Marco Gerards <mgerards@xs4all.nl> writes:

> Sorry, I should choose my words more carefully.  Are nested functions
> being deprecated?

No.  Nested function support is required in any case to support
languages other than C/C++.  Given that the backend support is
required, there is no particular plan to remove the extension from
C/C++.

> Are there plans to use something else than an
> executable stack to implement trampolines?

Not I am aware of.  Efficient, general, trampolines require the
ability to generate code on the fly.  That requires a section of
memory which is both writable and executable.  It doesn't have to be
the stack, but in general any approach along those lines is going to
run afoul of people concerned about security holes.

The basic problem, of course, is that taking the pointer of a nested
function requires storing both a code address (the function) and a
data address (the stack frame).  But a function pointer in a normal C
implementation is only a code address.  If all you have is a code
address, where do you store the data address?

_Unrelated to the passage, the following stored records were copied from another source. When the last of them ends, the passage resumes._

First-principles data

ScNbO4 (space group C2/m), (110) surface, 7.4 Å film; DFT (r2SCAN); E_vac − E_CBM 3.2 eV
RbAgHgTe2 (space group C2/m), (100) surface, 20.6 Å film; mBEEF; E_vac − E_CBM 3.6 eV
Pb4SSe2Te (space group P4/mmm), (110) surface, 9.2 Å film; DFT (PBEsol); E_vac − E_CBM 3.9 eV
MgZn2N2 (magnesium zinc nitride) (space group P-3m1, trigonal), (11-20) facet, d_slab = 9.9 Å; r2SCAN+D3(BJ); E_vac − E_CBM 3.7 eV
indium monotelluride, ultrathin sheet; DFT (LDA); E_vac − E_CBM 4.4 eV
MgZn4S4Te (space group R3m, rhombohedral), (11-20) facet, d_slab = 7.9 Å; r2SCAN+rVV10+SOC; E_vac − E_CBM 3.3 eV
rhombohedral barium bismuthate, (11-20) facet, d_slab = 6.2 Å; hybrid DFT (HSE06); E_vac − E_CBM 3.8 eV
HgSnS (mercury tin sulfide) (space group P2_1/m, monoclinic), (010) facet, d_slab = 6.0 Å; DFT (r2SCAN) (remark: doubtful); E_vac − E_CBM 4.0 eV
Si5CGe4 (space group Cm, monoclinic), (010) facet, d_slab = 7.5 Å; hybrid DFT (HSE06) (remark: doubtful); E_vac − E_CBM 4.3 eV
LiBa2CuP2 (lithium barium copper phosphide) (space group P-6m2, hexagonal), (11-20) facet, d_slab = 8.6 Å; r2SCAN+D3(BJ); E_vac − E_CBM 1.8 eV
CdZnS2 (cadmium zinc sulfide) (space group P-4m2, tetragonal), (100) facet, d_slab = 9.8 Å; DFT (r2SCAN); E_vac − E_CBM 3.9 eV
CdSn2S3 (cadmium tin sulfide) (space group Imm2, orthorhombic), ultrathin sheet, 1L nanosheet; rVV10; E_vac − E_CBM 3.6 eV
phosphonium bromide (space group P4/nmm, tetragonal), ultrathin sheet, 1L nanosheet; rev-vdW-DF2; E_vac − E_CBM 2.3 eV
SrOsO3 (strontium osmium oxide) (space group C2/m, monoclinic), (001) facet, d_slab = 16.4 Å; r2SCAN+rVV10; E_vac − E_CBM 4.2 eV
NaMg2AlS4 (sodium magnesium aluminum sulfide) (space group I-42m, tetragonal), (100) facet, d_slab = 6.0 Å; hybrid DFT (HSE06); E_vac − E_CBM 3.4 eV
Cd3Zn2Te5 (cadmium zinc telluride) (space group Cm, monoclinic), (010) facet, d_slab = 8.9 Å; BEEF-vdW; E_vac − E_CBM 4.0 eV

sellaite (magnesium difluoride) (+1.6% uniaxial deformation along [110]) was studied in hybrid DFT (HSE06), where its calculated smallest direct gap equals 9.092 eV. In the lab, unstrained MgF2 (P42/mnm) shows a band gap of 12.4 eV (reflectance).
Within hybrid DFT (HSE06), NaYSe2 in R-3m, #166 is found to have a calculated smallest direct gap of 3.785 eV.
Ge3Si3N8 in C2 (-1.2% uniaxial strain along [001]) was studied in HSE06@PBE, where its calculated smallest direct gap equals 4.814 eV.
Within HSE06@PBE, LiAgGa2S4 in I-42m, #121 ((001) in-plane biaxial strain of +2.4%) is found to have a calculated smallest direct gap of 2.400 eV.
A sheet of As (arsenic) was studied in MS2 (remark: doubtful: it relaxed to a cell whose proportions differ from the given one's by over 8%), where its calculated smallest direct gap equals 1.194 eV.
CdZn3S4 in P3m1, #156 (+0.8% uniaxial deformation along [0001]) was studied in PBEsol0, where its calculated smallest direct gap equals 3.134 eV. When Cd0.25Zn0.75S (alloy, P63mc) is measured, the band gap is 3.2 eV (film, optical absorption).
Within hybrid DFT (HSE06), NaAgSe in P4/nmm, #129 ((001) in-plane biaxial strain of -0.75%) is found to have a calculated smallest direct gap of 1.085 eV.
Pb2HfTiO6 in P4mm was studied in r2SCAN0, where its calculated smallest direct gap equals 5.112 eV.
WMoO6 in Cmcm, #63 was studied in DFT (LDA), where its calculated smallest direct gap equals 0.270 eV.
wurtzite ZnS in P63mc (-1% biaxial strain in the (0001) plane) was studied in PBE0@PBE, where its calculated smallest direct gap equals 4.142 eV. When unstrained ZnS (2H, P63mc) is measured, the band gap is 3.91 eV (2 K, gap at Gamma).
Within DFT-PBE, Ga3AlN4 in Cm, #8 ((010) in-plane biaxial strain of -2%) is found to have a calculated smallest direct gap of 2.415 eV. As measured, Ga3AlN4 (alloy, P63mc) has a band gap of 3.95 eV (film, 106 nm, 300 K, spectroscopic ellipsometry).
Within rev-vdW-DF2, WSeTe in P-6m2, #187 (lattice parameters set to ReSeTe values) is found to have a calculated smallest direct gap of 0.476 eV.
Sr2GaTaO6 (strontium gallium tantalate) in I4/m, #87 ((001) in-plane biaxial strain of -0.5%) was studied in mBJ, where its calculated smallest direct gap equals 5.262 eV.
In4Al3P7 in R3m, #160 (lattice parameters set to In4Ga3P7 values) was studied in PBE+D3(BJ), where its calculated smallest direct gap equals 1.170 eV.
Within DFT-PBE, HfZrO4 (hafnium zirconate) in P-4m2, #115 ((001) in-plane biaxial strain of -0.75%) is found to have a calculated smallest direct gap of 4.387 eV.
Within rSCAN, CuPt-ordered In2PAs ((0001) in-plane biaxial strain of +1.5%) is found to have a calculated smallest direct gap of 0.185 eV.
cubic PbTiO3 in Pm-3m was studied in DFT (r2SCAN), where its calculated smallest direct gap equals 1.965 eV.
Within PBEsol+D3, Sr3PbF8 in Pm-3m, #221 is found to have a calculated smallest direct gap of 5.755 eV.
Ge5Si11 in Pm, #6 ((001) in-plane biaxial strain of +1%) was studied in PBE+rVV10L, where its calculated smallest direct gap equals 0.496 eV.
Within WC, rutile (titanium(IV) oxide) ((001) in-plane biaxial strain of +0.5%) is found to have a calculated smallest direct gap of 1.851 eV. When unstrained TiO2 (rutile, P42/mnm) is measured, the smallest direct gap is 3.2 eV.
LaAl3O6 in P3m1, #156 was studied in hybrid DFT (HSE06), where its calculated smallest direct gap equals 3.927 eV.
Within DFT (LDA), YTaO4 (yttrium orthotantalate) in I-4m2, #119 is found to have a calculated smallest direct gap of 2.991 eV. Experimentally, YTaO4 (C2/c) has a band gap of 5.0 eV (transmittance).
Within vdW-DF, pyrite ferrous disulfide in Pa-3, #205 is found to have a calculated smallest direct gap of 0.489 eV.
Within GW (G₀W₀@PBE), alpha-lithium aluminium oxide in R-3m, #166 ((0001) in-plane biaxial strain of +1%) is found to have a calculated smallest direct gap of 9.098 eV.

{"compound": "orthorhombic nickel monosilicide", "space_group": "Pnma", "system": "-3% axial strain in the [001] direction", "method": "GGA-PBEsol", "computed energy gap [eV]": 0.0, "measured": "unstrained NiSi (Pnma): band gap 0 eV (a metal, no gap)"}
{"compound": "AuMnS2", "space_group": "R-3m", "method": "GGA-PBEsol", "formation enthalpy [eV atom⁻¹]": -0.5}
{"compound": "Pb4SSe2Te", "space_group": "Cmmm", "method": "HISS", "remark": "doubtful", "orientationally averaged effective hole mass (harmonic average) [m₀]": 0.125}
{"compound": "NbCoIrSi2", "space_group": "I-4m2", "method": "HSE12", "computed energy gap [eV]": 0.0}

Simulation summary

Task: estimate the scalar-relativistic LDA result for a two-atom system of uncharged Ne and Rh in free space (lowest electronic state found, head-on collision, by centre-of-mass energy) (remark: not checked against measurements).
Answer: r_min at 1000 eV 0.4806 Å and r_min at 3000 eV 0.315 Å

Q: What does transition-state theory on ωB97M-V//r²SCAN+rVV10 give for the reaction Si-H* + SiHCl3 → Si-Cl* + SiH2Cl2 on Si(100)-(2×1), with one H on each dimer atom (1.18 nm² cell, gas at 10 Pa) (remark: r2SCAN+rVV10 missed its lab check on sticking probabilities)?
A: The log10 of the net rate per site in s⁻¹ at 150 °C, for this reaction in the absence of competing ones is -16.4, the log10 of the net rate per site in s⁻¹ at 250 °C, for this reaction in the absence of competing ones is -13.2, the log10 of the net rate per site in s⁻¹ at 350 °C, for this reaction in the absence of competing ones is -11.0 and the log10 of the net rate per site in s⁻¹ at 450 °C, for this reaction in the absence of competing ones is -9.4.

PET-MAD-S 1.6 (machine-learned potential) run on ordered Zr0.5Ti0.5VSi2 in Pmmm, orthorhombic finished: bulk modulus B = 135 GPa
PET-OMAD-S (machine-learned potential) run on HgBe2SeTe2 in I-4m2, tetragonal finished: bulk modulus B = 57 GPa
SevenNet-l3i5 (machine-learned potential) run on PtRuGeSi in Pm, monoclinic finished: bulk modulus B = 169 GPa
PET-OMat-S (machine-learned potential) run on ZrSiGe2 in Amm2, orthorhombic finished: bulk modulus B = 84 GPa
PET-MAD-S 1.6 (machine-learned potential) run on Ru4Ge3Si in R3 finished: bulk modulus B = 155 GPa
DFT (PBEsol) run on RhCu in Pm-3m, cubic finished: bulk modulus B = 216 GPa
DFT (PBE) run on Sn3N4 in I-43d finished: bulk modulus B = 81 GPa [experiment: Sn3N4 (γ, spinel, Fd-3m): bulk modulus = 149 GPa (equation of state)]
MACE-MPA-0 (machine-learned potential) run on ordered In0.5Al0.5P0.5Sb0.5 in P3m1, trigonal finished: bulk modulus B = 59 GPa
SevenNet-l3i5 (machine-learned potential) run on Ta5Al2C3 in R-3m, rhombohedral finished: bulk modulus B = 194 GPa
PET-OMat-S (machine-learned potential) run on Ti2MoGeSi5 in Cm finished: bulk modulus B = 141 GPa
SevenNet-0 (machine-learned potential) run on HfNbIr2O8 in C2/m, monoclinic finished: bulk modulus B = 206 GPa
PET-OMat-S+D3(BJ) (machine-learned potential) run on CdHgZnSe3 in P3m1, trigonal finished: bulk modulus B = 51 GPa
PBE+D3(BJ) run on aluminum antimonide (AlSb) in F-43m, cubic finished: bulk modulus B = 55 GPa [experiment: bulk modulus = 58 GPa (zincblende)]
DFT (PBEsol) run on InAl2Sb3 in P3m1, trigonal finished: bulk modulus B = 50 GPa
DFT (PBEsol) run on cadmium selenide (CdSe) in Fm-3m, cubic finished: bulk modulus B = 73 GPa [experiment: bulk modulus = 74 GPa (6-coordinate, high-pressure phase)]
DFT (PBE) run on LaLuGa2O6 in P4/mmm, tetragonal finished: bulk modulus B = 181 GPa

{"compound": "conversion of surface-bound IrCl(CO)3 and BH2 into surface-bound Ir(CO)3 and BH2Cl on Ir(111)", "method": "harmonic transition-state theory on RPBE//rev-vdW-DF2", "remark": "only an estimate, as no saddle converged; further bonds break past the saddle", "log10 of the site-normalized forward rate constant in s⁻¹ at unit coverages, 200 °C": 7.0, "log10 of the site-normalized forward rate constant in s⁻¹ at unit coverages, 300 °C": 7.9, "log10 of the site-normalized forward rate constant in s⁻¹ at unit coverages, 400 °C": 8.6, "log10 of the site-normalized backward rate constant in s⁻¹ at unit coverages, 300 °C": 4.6}
{"compound": "tantalum metal", "space_group": "Im-3m, no. 229", "system": "uniaxial strain εzz, z ⊥ (100), εxx = εyy = εxy = 0", "method": "r2SCAN", "remark": "past the first instability in r2SCAN", "true tensile stress at 39% strain [GPa]": 34.4, "true tensile stress at 42% strain [GPa]": 34.9, "true tensile stress at 45% strain [GPa]": 35.4, "true tensile stress at 48% strain [GPa]": 35.7, "true tensile stress at 51% strain [GPa]": 35.8, "true tensile stress at 54% strain [GPa]": 35.7}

r2SCAN meta-GGA run on GdCoSi (P4/nmm) finished: bulk modulus K = 93 GPa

One possibility would be to provide a fixed number of trampolines
which reference particular locations in memory.  They would be
allocated and deallocated based on stack usage.  That would handle
most real programs, but there would always be valid programs which
would crash under this type of implementation.  I'm not aware of
anybody working on this type of implementation.  (Something along
these lines may be required to support trampolines on Harvard
architectures, in which memory is by definition never both writable
and executable.)

Here is an approach that might work in the general case on a Unix
system.  When we need to create a trampoline, use mmap with PROT_WRITE
to create a new anonymous page.  Copy the trampoline template into it,
and adjust it as required.  Then use mprotect to remove PROT_WRITE and
add PROT_EXEC.  Then continue as usual.  The obvious drawback is
requiring two system calls for every trampoline you create.  Other
than that, I think it ought to work.  I'm not aware of anybody working
on this type of implementation either.